I had cherry picked the following commits for eevdf:

commit: b84a8f6b6fa3 ("sched: Introduce latency-nice as a per-task attribute")
commit: eea7fc6f13b4 ("sched/core: Propagate parent task's latency requirements to the child task")
commit: a143d2bcef65 ("sched: Allow sched_{get,set}attr to change latency_nice of the task")
commit: d9790468df14 ("sched/fair: Add latency_offset")
commit: 3d4d37acaba4 ("sched/fair: Add sched group latency support")
commit: 707840ffc8fa ("sched/fair: Add avg_vruntime")
commit: 394af9db316b ("sched/fair: Remove START_DEBIT")
commit: 89b2a2ee0e9d ("sched/fair: Add lag based placement")
commit: e3db9631d8ca ("rbtree: Add rb_add_augmented_cached() helper")
commit: 0dddbc0b54ad ("sched/fair: Implement an EEVDF like policy")

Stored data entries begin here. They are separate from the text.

Surrogate-model predictions for possibly hypothetical materials:

1. (100)-oriented Co4SrO7 surface (Pmn2_1, orthorhombic), from the bulk band edges: ML-HSE06 hybrid DFT conduction band minimum below the vacuum level 3.09 eV
2. (10-1)-oriented CuYO2 surface (P2_1/m, monoclinic), from the bulk band edges: ML-r²SCAN+U conduction band minimum below the vacuum level 2.03 eV
3. (110)-oriented SnNaGd surface (Pnma, orthorhombic), from the bulk band edges: ML-r2SCAN meta-GGA conduction band minimum below the vacuum level 2.84 eV
4. (01-2)-oriented Te2H7GdO8Cr surface (P-1, triclinic), from the bulk band edges: ML-HSE06 hybrid DFT conduction band minimum below the vacuum level 1.91 eV
5. (100)-oriented MgSiP2O8 surface (C2/m, monoclinic), from the bulk band edges: ML-r2SCAN meta-GGA conduction band minimum below the vacuum level 3.47 eV
6. Y2PtCrO6 (P21/c), (111) surface, from the bulk band edges: ML-r²SCAN+U conduction band minimum below the vacuum level 3.80 eV
7. (10-10)-oriented TlPu2CaSiH7 surface (P3m1, trigonal), from the bulk band edges: ML-HSE06 hybrid DFT conduction band minimum below the vacuum level 2.49 eV
8. La3(TeO6)(BO3) (P63), (10-10) surface, from the bulk band edges: ML-r2SCAN meta-GGA conduction band minimum below the vacuum level 2.34 eV
9. (131)-oriented NbScF7 surface (Cmmm, orthorhombic), from the bulk band edges: ML-r2SCAN meta-GGA conduction band minimum below the vacuum level 4.54 eV
10. (130)-oriented PtZnO3 surface (Cmcm, orthorhombic), from the bulk band edges: ML-r2SCAN meta-GGA conduction band minimum below the vacuum level 3.96 eV
11. (10-11)-oriented Al2SeO6 surface (P-31m, trigonal), from the bulk band edges: ML-HSE06 hybrid DFT conduction band minimum below the vacuum level 5.18 eV
12. (101)-oriented Bi4KF13 surface (I-4, tetragonal), from the bulk band edges: ML-r2SCAN meta-GGA conduction band minimum below the vacuum level 2.54 eV
13. (11-20)-oriented CaMgTe2 surface (P3m1, trigonal), from the bulk band edges: ML-HSE06 hybrid DFT conduction band minimum below the vacuum level 2.66 eV
14. (10-10)-oriented MoRbS2 surface (P6_3/mmc, hexagonal), from the bulk band edges: ML-HSE06 hybrid DFT conduction band minimum below the vacuum level 1.62 eV
15. (120)-oriented Cu3B5O9 surface (P2_12_12_1, orthorhombic), from the bulk band edges: ML-HSE06 hybrid DFT conduction band minimum below the vacuum level 3.10 eV
16. ZnTiO3 (R-3), (01-12) surface, from the bulk band edges: ML-r²SCAN+U conduction band minimum below the vacuum level 3.46 eV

from the sched/eevdf branch in your tree onto the tip branch back when
I started testing. I notice some more changes have been added since then.
Queuing testing of latest changes on the updated tip:sched/core based
on v6.3-rc3. I was able to cherry pick the latest commits from
sched/eevdf cleanly.

> 
> - eevdf prev:	6.2.0-rc6 tip sched/core + this series as is
> 
> When the testing started, the tip was at:
> commit 7c4a5b89a0b5 "sched/rt: pick_next_rt_entity(): check list_entry"
> [..snip..]
> 
--
Thanks and Regards,
Prateek